*EXERCISE OBJECTIVE*. According to the recollections of a childhood in northern Indiana's Lake County, why was Whiting Beach closed?

*SELECTED EXCERPT*.
Conversation brushed on old memories, most quite accurate, interspersed with aortic stents, PSA levels, titanium joints, HDL, A1C, the big C…..acceptable as we recognize the inexorable decline to the final checkout lane.  The last scan.

How and why we, octogenarians all, were chosen to survive, baffles this writer.  Many of us spent a childhood in northern Indiana’s Lake County.  The cinematic triumvirate, “west side story”, “grease”, “happy days” surely owe us royalties, so help me Maria, Travolta, and The Fonz.

TV, 3 stations, rarely viewed, turned off at midnight, the prayer to Saint Francis of Asissi, and a stoic Indian chief looking reverently skyward in the glow of cathode rays.  With no flouride in the water, most of us had early cavities, filled with mercury amalgam fillings.  Thanks to Baby Ruth, Butterfinger, and Bit -o-Honey.  We had never heard of bottled water.  Drank from any tap, delivered magically through unseen pipes.  Lead, wrapped in asbestos to conserve heat  inside.  In homes  painted with Sear’s Best, or Sherwin Williams, lead based rainbows to “cover the earth”.

Catfish caught in nearby Wolf Lake or the Calumet Sag Canal came off the hook with anomalies: two heads, vestigal tails, or crooked spines.  On warm summer days the aroma of  rendered pig fat drifted south off the Lake Michigan breeze, a wisp of frying bacon, courtesy of Lever Brothers.   Mom bought P&G’s Rinso White, and Ivory, a soap that floats.


Airborne soot from Inland, Youngstown, USSteel, omnipresent, turned every neighborhood into a chest x-ray; black, white and shades of grey. Whiting Beach closed due to a Sinclair refinery oil spill. The word ecology had yet to make an appearance in Webster’s collegiate, but we had 29¢/gal. leaded gas for the 1952 Nash Statesman.  A uniform attendant pumped, while multi-tasking, cleaning the dirty windshield, adding PSI pressure to bias-plied tires.

We ate PB&J on chemically bleached white bread.   Our mother insisted that the PB brand was named after my older brother’s nickname, Skip.  There was no warning caution : this product made in a facility where traces of wheat, peanut, soy, milk may be found.



Like our sports heroes, we ate gluten, 100%, straight, covered with 3.5% milk and called it the Breakfast of Champions.  Stan Musial returned a stare, a cardboard smile, over a worn linoleum topped table.

Other brothers arrived from mythical towns, those on wrinkled Shell station maps of Indiana; Evansville, Poseyville, Stewartsville, with names like, Dick, George, Joe Don, and Red.

Smoking…?….almost everyone did.  The RJ Reynolds sales rep passed out free Salems every week in the Campus Club.  Packs of 4.  Take all you want.  Here, have a free lighter…..filled with volatile organic compounds.  Yet, six decades later, no one in this room lights up.

*DATA RECORDS*.
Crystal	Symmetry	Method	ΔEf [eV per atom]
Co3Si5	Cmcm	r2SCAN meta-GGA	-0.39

---

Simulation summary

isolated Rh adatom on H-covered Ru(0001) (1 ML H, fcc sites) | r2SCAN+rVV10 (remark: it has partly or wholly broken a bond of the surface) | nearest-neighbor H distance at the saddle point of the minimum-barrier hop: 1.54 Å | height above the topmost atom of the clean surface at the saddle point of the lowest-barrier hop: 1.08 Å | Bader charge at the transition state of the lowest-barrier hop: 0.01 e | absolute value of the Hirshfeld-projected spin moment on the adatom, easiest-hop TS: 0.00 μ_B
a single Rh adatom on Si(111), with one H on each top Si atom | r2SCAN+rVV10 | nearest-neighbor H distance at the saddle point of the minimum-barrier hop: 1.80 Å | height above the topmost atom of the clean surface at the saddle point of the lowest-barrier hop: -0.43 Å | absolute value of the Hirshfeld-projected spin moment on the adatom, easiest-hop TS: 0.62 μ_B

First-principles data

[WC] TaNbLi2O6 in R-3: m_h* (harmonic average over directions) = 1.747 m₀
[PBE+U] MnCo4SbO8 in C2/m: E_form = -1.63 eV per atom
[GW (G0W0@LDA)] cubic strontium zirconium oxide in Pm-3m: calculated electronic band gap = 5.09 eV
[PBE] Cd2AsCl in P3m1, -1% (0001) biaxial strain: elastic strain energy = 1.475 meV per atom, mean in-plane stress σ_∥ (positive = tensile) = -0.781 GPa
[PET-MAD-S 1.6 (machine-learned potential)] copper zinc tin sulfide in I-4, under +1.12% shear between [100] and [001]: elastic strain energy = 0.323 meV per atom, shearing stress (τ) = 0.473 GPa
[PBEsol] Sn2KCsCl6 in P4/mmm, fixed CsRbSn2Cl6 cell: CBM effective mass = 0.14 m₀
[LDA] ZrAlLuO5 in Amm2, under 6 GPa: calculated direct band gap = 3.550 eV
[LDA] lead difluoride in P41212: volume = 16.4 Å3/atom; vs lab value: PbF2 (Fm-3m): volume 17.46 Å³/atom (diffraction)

*EXPECTED OUTPUT*. It was closed due to a Sinclair refinery oil spill.